Once initialized, we will use the various methods found in the SparkContext object to create and manipulate distributed datasets and shared variables. The Spark shell (in both Scala and Python, which is unfortunately not supported in Java) takes care of this context initialization for us, but the following lines of code show an example of creating a context running in the local mode in Scala:
val conf = new SparkConf()
.setAppName("Test Spark App")
val sc = new SparkContext(conf)
This creates a context running in the local mode with four threads, with the name of the application set to Test Spark App. If we wish to use default configuration values, we could also call the following simple constructor for our SparkContext object, which works in exactly the same way:
val sc = new SparkContext("local", "Test Spark App")
The Spark shell
Spark supports writing programs interactively using either the Scala or Python REPL (that is, the Read-Eval-Print-Loop, or interactive shell). The shell provides instant feedback as we enter code, as this code is immediately evaluated. In the Scala shell, the return result and type is also displayed after a piece of code is run.
To use the Spark shell with Scala, simply run ./bin/spark-shell from the Spark base directory. This will launch the Scala shell and initialize SparkContext, which is available to us as the Scala value, sc. Your console output should look similar to the following screenshot:
To use the Python shell with Spark, simply run the ./bin/pyspark command. Like the Scala shell, the Python SparkContext object should be available as the Python variable sc. You should see an output similar to the one shown in this screenshot:
Resilient Distributed Datasets
The core of Spark is a concept called the Resilient Distributed Dataset (RDD). An RDD is a collection of “records” (strictly speaking, objects of some type) that is distributed or partitioned across many nodes in a cluster (for the purposes of the Spark local mode, the single multithreaded process can be thought of in the same way). An RDD in Spark is fault-tolerant; this means that if a given node or task fails (for some reason other than erroneous user code, such as hardware failure, loss of communication, and so on), the RDD can be reconstructed automatically on the remaining nodes and the job will still complete.

* **Exercise objective**
According to the selected extract on Spark, which command launches the Python shell?

* **Data supplied**
Relaxed crystal structures

K2ZrP2 (Ibam), relaxed in r2SCAN+rVV10:
{"group": "Ibam", "cell": {"a": 7.256, "b": 12.941, "c": 6.734}, "sites": [["K", "8j", 0.1352, 0.3469, 0], ["Zr", "4a", 0, 0, 0.25], ["P", "8j", 0.1905, 0.0991, 0]]}

K2HfP2 (Ibam), relaxed in r2SCAN+rVV10:
{"group": "Ibam", "cell": {"a": 7.261, "b": 12.944, "c": 6.587}, "sites": [["K", "8j", 0.1357, 0.347, 0], ["Hf", "4a", 0, 0, 0.25], ["P", "8j", 0.1905, 0.0993, 0]]}

Rb2TiP2 (Ibam), relaxed in r2SCAN:
{"group": "Ibam", "cell": {"a": 7.359, "b": 13.539, "c": 6.415}, "sites": [["Rb", "8j", 0.1459, 0.3475, 0], ["Ti", "4a", 0, 0, 0.25], ["P", "8j", 0.1707, 0.0928, 0]]}

Rb2HfP2 (Ibam), relaxed in r2SCAN:
{"group": "Ibam", "cell": {"a": 7.557, "b": 13.586, "c": 6.668}, "sites": [["Rb", "8j", 0.1365, 0.3467, 0], ["Hf", "4a", 0, 0, 0.25], ["P", "8j", 0.18, 0.0957, 0]]}

Cs2SnP2 (C2/c), relaxed in r2SCAN+rVV10:
{"group": "I2/a", "cell": {"a": 6.738, "b": 7.576, "c": 14.276, "beta": 95.33}, "sites": [["Cs", "8f", -0.0238, 0.1535, 0.3501], ["Sn", "4e", 0.25, -0.0014, 0], ["P", "8f", 0.02, 0.1728, 0.0973]]}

* **Task response**
The command is ./bin/pyspark.